Re: Survey of OpenRefine reconciliation services

Hi Antonin! Some feedback on the paper:

- services can and should score even on the absence of fields, based on the
importance and popularity of entities. Eg a Paris or Rembrandt should
return the respective famous entities, not one of the hundred other
possible matches; inactive companies should (and are) downgraded, etc
- if a dataset has multiple labels per entity (e.g VIAF has over 100 for
Cranach), it should take label nature into account
- VIAF has life years (and if I'm not mistaken gender) , which are
important to use.
- It even has Occupation and Nationality, which however are part of the
label and not normalized. (Our service extracts them to separate fields)
- that H2020 project is not related to ERC

On Thu, Jun 20, 2019, 18:14 Antonin Delpeuch <antonin@delpeuch.eu> wrote:

> Hi all,
>
> I have just made public a short survey of the existing reconciliation
> services and how their implementations relate to the techniques used in
> record linkage (the corresponding academic field):
>
> https://arxiv.org/abs/1906.08092
>
> This is the outcome of a project done with OpenCorporates to plan
> improvements to their own reconciliation service.
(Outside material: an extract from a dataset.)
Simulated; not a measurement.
{"formula": "LiInSe2", "space_group": "Pna2_1", "property": "point defect", "of": {"defect": "In on Li's site"}, "method": {"name": "HSE06 supercell at one k-point, with the atoms held where r²SCAN+rVV10 left them after a search in PBEsol, and corrected for its size", "program": "VASP 6.6.1, with our DFT code for the band gap and the permittivities, and pydefect 0.10.1 for the correction"}, "notes": ["Charges from +2 to 0 were calculated, in a supercell of 48 atoms whose images lie 9.9 Å apart. There, at one mean-value k-point, away from Γ, VASP relaxed twelve defect structures with PBEsol, and then, with r²SCAN+rVV10, the best at each charge that the defect held. A relaxation stops, often at its first step in the second functional, once it is predicted to gain under 4 meV more in the first or 8 meV in the second, and that gain is counted. One that runs out of steps may have up to 50 meV left. The size correction (after Kumagai and Oba) uses a static permittivity of 7.5 to 8.4 by axis.", "Only the nearest neighbours are listed, so longer bonds may be left out.", "The remaining notes are on the crystal's structure and ground state.", "The gap in r²SCAN+rVV10 is typically 20 to 30% too narrow, by our tests."], "caution": "Some of these results are doubtful; see the notes after them.", "structure": {"cell": {"a": 7.22, "b": 8.419, "c": 6.824}, "sites": [["Li", "4a", 0.0872, 0.1233, 0], ["In", "4a", 0.0802, 0.6257, 0.0019], ["Se", "4a", 0.0811, 0.6307, 0.3823], ["Se", "4a", 0.0824, 0.121, 0.3722]], "relaxed_in": "r²SCAN+rVV10", "starting_structure": "a calculated one from the Materials Project"}, "values": {"host_band_gap_eV": 2.66, "stable_charges": [2, 1, 0], "further_charges_may_be_stable": true, "transition_levels": [{"charges": "+2/+1", "above_valence_band_eV": 2.0, "below_conduction_band_eV": 0.65}, {"charges": "+1/0", "above_valence_band_eV": 2.04, "below_conduction_band_eV": 0.61}]}, "ground_state": {"method": "r²SCAN+rVV10", "program": "our DFT code", "energy_above_hull_meV_per_atom": 0, "magnetic_order": "none"}, "notes_on_the_results": {"notes": ["VASP then ran HSE06 on four of the defect's structures and on the perfect cell, with the atoms held. Those are the states that were stable in r²SCAN or might become so, and the hybrid hasn't tested any other charge. The valence-band top is the perfect cell's highest level, moved by r²SCAN's step from its k-point to the true top, and the gap of 2.7 eV is HSE06's by our DFT code.", "As the Fermi level rises through the gap, the defect's charge goes from +2 to +1, then 0. (+2/+1) lies 2.00 eV above the valence-band top and 0.65 eV below the conduction-band bottom. (+1/0) lies 2.04 eV above the valence-band top and 0.61 eV below the conduction-band bottom. No negative state was found to be stable in the gap.", "Counting from the valence-band top, the study from r²SCAN+rVV10's energies, in the same gap, has (+2/+1) at 1.69 eV; (+1/0) unsettled at 2.17 eV. That study's energy at a charge of +1 isn't plain r²SCAN's, whose self-interaction tends to spread a carrier. The trapped electron's energy is taken from its orbital, as calculated in the same structure without that carrier. Not all of that study's levels are settled.", "At a charge of +2, it has 4 Se at 2.59 Å, where Li had 4 Se at 2.54 Å. At a charge of +1, with one unpaired electron and 40% of the atoms' spin on one In, it has 4 Se at 2.77 Å, where Li had 4 Se at 2.54 Å. At a charge of 0, it has 4 Se at 2.85 to 3.20 Å and 1 In at 3.35 Å, where Li had 4 Se at 2.54 Å, and lies 0.8 Å off the site, and one Se atom has moved 1.2 Å away from the defect's site.", "With self-interaction taken out, the study in r²SCAN traps an electron 0.97 eV from the conduction-band bottom, at a charge of +1. Methods can differ by half an eV or more on such a carrier, even on one structure.", "No run was made at a negative charge, since the search stops where PBEsol shows no level of the defect's own for more electrons, so such a state isn't ruled out.", "The charge +1 is stable by only 0.02 eV, which is within this method's error, so it may not be stable at all. HSE06 often makes so wide a gap too narrow, by a few tenths of an eV or, in the widest, by over 2 eV, so levels may lie further from one edge or both than is given, and one just inside the true gap may be missed.", "Another form of this crystal is 1 meV per atom lower, so this one may be unstable to a distortion that this supercell can't hold."], "on_the_method": {"known_error": "This sort of defect wasn't checked systematically, but donors' levels deeper than 0.1 eV were 0.3 eV from measured ones on average, and anion vacancies' 0.5 eV."}}, "run_times": {"this_property": ["Our DFT code, r²SCAN single point, 2 runs (16 atoms): 13 s (24 k-points) and 29 s (96 k-points) on 4 vCPUs (Intel Xeon 6975P-C).", "Our DFT code, r²SCAN single point with band energies, 3 runs (16 atoms): from 15 s (24 k-points, bands at 4 k-points) to 53 s (54 k-points, bands at 4 k-points) on 4 vCPUs (Intel Xeon), summing to 2.0 min.", "Our DFT code, HSE06 single point (16 atoms, 36 k-points): 1.8 min on 16 vCPUs (AMD EPYC).", "Our DFT code, r²SCAN DFPT Γ-point phonons, permittivity and Born charges with their ground state (16 atoms, 36 k-points, further k-points of its own for the field's response): 73 s on 16 vCPUs (AMD EPYC).", "pydefect, finite-size charge corrections, 18 runs: 2 to 3 s each on 4 vCPUs, summing to 42 s.", "Its runs, timed or not, include those on the perfect crystal, and the semilocal search for the defect's structures."]}}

The survey is therefore
> focused on the perspective of the service provider, rather than the end
> user, although the goal is of course to make the service more useful to
> data consumers. I hope this can help start the discussions (and give some
> definitions, as Ricardo suggested).
>
> I have outlined a few suggestions, mostly around the issue of scoring,
> which reflect my general feeling about this API: at the moment service
> providers are a bit clueless about how to score reconciliation candidates,
> and as a consequence users cannot really rely on them in general.
>
> It would be great to also study what users actually do with these
> services, to better understand their workflows. I am not sure how to
> approach that, given that OpenRefine workflows are generally not
> published. One possibility would be to analyze the logs of existing
> reconciliation services (such as the one for Wikidata). Let me know if you
> are interested in that sort of project.
>
> Àny feedback is welcome of course!
>
> Cheers,
>
> Antonin
>
>
>

Received on Tuesday, 25 June 2019 13:45:26 UTC